Document segment:
OCaml function parameter pattern matching for strings - ocaml

I tried to pass a string in to get a reversed string. Why can't I do this:
let rec reverse x =
match x with
| "" -> ""
| e ^ s -> (reverse s) ^ e;;
The compiler says it's a syntax error. Can't I use ^ to destructure parameters?

The reason for this is that strings are not represented as a datatype in the same way as lists are. Therefore, while cons (::) is a constructor, ^ is not. Instead, strings are represented as a lower level type without a recursive definition (as lists are). There is a way to match strings as a list of characters, using a function from SML (which you can write in OCaml) called explode and implode which -- respectively -- take a string to a char list and vice versa. Here's an example implementation of them.

As Kristopher Micinski explained, you can't decompose strings using pattern matching as you do with lists.
But you can convert them to lists, using explode. Here's your reverse function with pattern matching using explode and its counterpart implode:
let rec reverse str =
match explode str with
[] -> ""
| h::t -> reverse (implode t) ^ string_of_char h
Use it like this:
let () =
let text = "Stack Overflow ♥ OCaml" in
Printf.printf "Regular: %s\n" text;
Printf.printf "Reversed: %s\n" (reverse text)
Which shows that it works for single-byte characters but not for multi-byte ones.
And here are explode and implode along with a helper method:
let string_of_char c = String.make 1 c
(* Converts a string to a list of chars *)
let explode str =
let rec explode_inner cur_index chars =
if cur_index < String.length str then
let new_char = str.[cur_index] in
explode_inner (cur_index + 1) (chars # [new_char])
else chars in
explode_inner 0 []
(* Converts a list of chars to a string *)
let rec implode chars =
match chars with
[] -> ""
| h::t -> string_of_char h ^ (implode t)

What you need to do:
1 > Using the OCaml thread on string pattern matching, please explain in one to three sentences why :: can serve as a constructor while ^ cannot.
2 > According to the OCaml thread on string pattern matching, for which kind of characters does the reverse function that uses explode and implode not work?

Information given:
1. Zr₂PtAuAl₂ (space group P-6m2): r2SCAN ε″ (interband, 3 eV) 12, ε″ (interband, 5 eV) 9.9
2. Sr₂Ir₂Ge (space group C2/c): r2SCAN zz component of the Sr electric-field-gradient tensor in its principal axis system 11.7 ×10²¹ V/m², Sr quadrupolar asymmetry parameter ηQ 0.78, magnitude of CQ(Sr) 86.1 MHz, highest Sr NQR frequency 13.6 MHz, zz component of the Ge electric-field-gradient tensor in its principal axis system -10.3 ×10²¹ V/m², Ge quadrupolar asymmetry parameter ηQ 0.39
3. UPS (space group P4/nmm): r2SCAN ε″ (interband, 3 eV) 8.6, ε″ (interband, 5 eV) 10
4. Sc₂Hf₃Co₂ (space group C2/m): r2SCAN N_3d(EF) of Sc in states/(eV·Sc atom) 0.81, N_5d(EF) of Hf in states/(eV·Hf atom) 0.51, N_3d(EF) of Co in states/(eV·Co atom) 0.25
5. Ti₈FeNi₃ (space group P4/mmm): r2SCAN (remark: metallic, and in good metals electrons carry most of the heat) bulk-to-shear modulus ratio 2.28, longitudinal wave speed cL 6.42 km/s, S-wave velocity VS 3.38 km/s, average sound velocity 3.78 km/s, Debye characteristic temperature 463 K, minimum lattice contribution to the thermal conductivity 1.2 W/mK
6. Pt3AgZn6 (space group P21/m): r2SCAN average QTAIM atomic volume of Pt 19.3 Å³, average QTAIM atomic volume of Ag 16.7 Å³, average QTAIM atomic volume of Zn 11.6 Å³
7. MgZnGe₂O₆ (space group C2/c): r2SCAN E_hull 20 meV atom⁻¹, E_coh per atom 4.85 eV per atom, D_calc 4.97 g/cm^3
8. LaYRh₂ (space group Amm2): r2SCAN volume-normalised absorption cross-section of a small spherical particle in water over 400–700 nm 13 μm²/μm³, volume-normalised absorption cross-section of a small spherical particle in water over 700–1350 nm 3.7 μm²/μm³
9. Ba₄SiI₃ (space group P2/c): r2SCAN+rVV10 DOS(EF) 0.35 per eV per atom
10. HfVSe₄ (space group C2/m): r2SCAN+rVV10 (remark: metallic, and in good metals electrons carry most of the heat) bulk-to-shear modulus ratio 1.68, longitudinal wave speed cL 3.12 km/s, S-wave velocity VS 1.80 km/s, average sound velocity 2.00 km/s, Debye characteristic temperature 210 K, minimum lattice contribution to the thermal conductivity 0.46 W/mK
11. Ca2ScInO (space group P4/mmm): r2SCAN bare plasma frequency ωpl 0.93 eV, rms Fermi velocity ⟨v_F²⟩^(1/2) 2.41 ×10⁵ m/s, ρλ 150 ×10⁻¹⁶ Ω m², minimum unscreened plasma frequency 0.81 eV, Drude plasma energy (maximum over directions) 0.99 eV, ρ × λ (best axis) 136 ×10⁻¹⁶ Ω m²
12. paraelectric SbSI: r2SCAN+rVV10 effective mass of holes in the b direction 0.62 m0, hole effective mass along the c axis 1.2 m0, mh* along a 1.6 m0
13. C11H15LaO10 (space group P-1): r2SCAN+rVV10 zz component of the La electric-field-gradient tensor in its principal axis system -3.71 ×10²¹ V/m², La quadrupolar asymmetry parameter ηQ 0.31, magnitude of CQ(La) 18.5 MHz, highest La NQR frequency 3.92 MHz
14. orthorhombic Bi₂Se₃: r2SCAN shifted to the HSE06 gap + spin-orbit coupling theoretical absorption edge offset above Eg 0.02 eV, energy at which direct absorption first reaches 10 per micrometre 1.43 eV, optical absorption coefficient for vertical transitions at a wavelength of 589 nm 44 per μm, limiting efficiency of a 0.5-micrometre-thick solar cell based on the direct absorption spectrum 31.0 %
15. K2NiRhF6 (space group I4/mmm): r2SCAN+U magnetization M 0.10 μB/atom
16. PrRh₂Si₂ (space group I4/mmm): r2SCAN C11 251 GPa, C12 128 GPa, C13 92.2 GPa, C33 196 GPa, C44 104 GPa, C66 128 GPa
Calculated properties

Hf3CuZn12 in #123 | r²SCAN | width of the hyperbolic frequency range: 0.00 eV | ⟨ε_2^inter⟩ (800–2500 nm): 44
Pt2Cu3Ga in C2/c | r²SCAN | R(450 nm): 54 % | R(550 nm): 59 % | R(633 nm): 62 % | R(650 nm): 62 %
LaNbSn in #129 | r²SCAN | R(450 nm): 48 % | R(550 nm): 54 % | R(633 nm): 52 % | R(650 nm): 52 %
ZnBe3Se4 in #215 | r²SCAN shifted to the HSE06 gap | static refractive index n(0): 2.39 | ε_∞: 5.70 | refractive index at 589 nm: 2.48 | Abbe's number: 21 | direct absorption edge (α = 1 μm⁻¹): 3.99 eV | theoretical absorption onset relative to the band gap: 0.43 eV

Answers given:
1 > Strings are not represented as a datatype in the same way as lists are, so cons (::) is a constructor but ^ is not. Instead, strings are represented as a lower level type without a recursive definition, which lists have.

2 > Multi-byte characters.